I’ve been going to the protestant church in Bangou. I really like the singing and the fact that thousands of miles away from my home, we are worshiping the same God.


2 days before Christmas I was ‘installed’ as an Advisor to the church along with about 30 others. What this means I’m not totally sure, but it meant there was a big reception at the church where lots of important people came and the pastor formally introduced us.


They introduced us one at a time, so they would say for example ‘Papa YsopYnoyep Jean Pierre, Douala’. Everyone was either Mama or Papa something because they were all notables, except for me, and even though they were all from Bangou, they would call out the village they were currently working at. When it came to me, ‘Monsieur Angel Velarde, Etats Unis’ the crowd applauded louder than for anyone else. It was really cool and made me feel pretty good. I heard a couple of ‘le blanc!’ from some of the petits, but the applause and hoots were mostly from people I knew.


Afterwards we went to the chefferie (palace) to eat and drink as is custom. The chief’s wives were also installed as advisors so we were all celebrating together.


So what advice to I have for the church here in Bangou? I will probably focus on 3 things which I see as the biggest problems with the church. First, quit instigating problems amongst the Protestants and Catholics. There is a long history of rivalism between the two denominations because it was mostly the British, German and Americans who brought the protestant denomination here, and the French, Italians and others who brought the catholic denomination. They of course were competing to win as many converts as possible and preached exclusion and flamed rivalism.


The second thing would be for the church to start projects to help the community. They are very concerned with helping each other, building a new church building (which you could argue they need), but they are not active in helping the community come out of its poverty. Along with building the faith, that should be job number one.


The third thing is something that is a problem in every church.
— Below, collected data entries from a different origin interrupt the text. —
Calculations on a Zn atom (bonded to 3 O; to 4 O without the defect; 2.28 Å from the defect) at an O vacancy (charge +2; the missing O was bonded to 1 In and 3 Zn; nearest metals In at 2.0 Å, Zn at 2.0 Å, Zn at 2.3 Å, Zn at 3.1 Å and Zn at 3.2 Å) in InGaZnO4 in a low-density amorphous state at 4.75 g/cm³ with LAK on r2SCAN geometries (remark: such values missed their lab check; a learned potential made the glass) yield a quadrupole coupling C_Q of ⁶⁷Zn of 44.9 MHz.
At the DFT (r2SCAN) level, Li2MnN2 (P-3m1) shows a CBM effective mass of 1.60 m_e.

{"formula": "GaAs with Be impurities at 10^18.5 cm⁻³, grown at 520 °C under conditions corresponding to 0.5 on a scale from anion-poor (0) to anion-rich (1)", "xc": "VASP (PBEsol)", "remark": "in holes, at the solubility limit", "log₁₀ of the upper limit on doping in cm⁻³": 20.38}
{"formula": "antifluorite K2Se", "xc": "HSE06", "computed band gap [eV]": 3.06}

When we were being installed as advisors, they asked people to come take communion, but polygamists, who include the chief as well as many notables, were not allowed to partake.


Now, I’m not for polygamy, but who are we to exclude anyone from taking part in communion with God? The chief and I spoke to the pastors separately, and I think they understand our viewpoint. The church should be a place where everyone is welcome, no matter what orientation or how many wives you have. It is up to God to change us and help us see our sin, with the help of the church. But we should not be excluding anyone from coming and feeling welcome at church.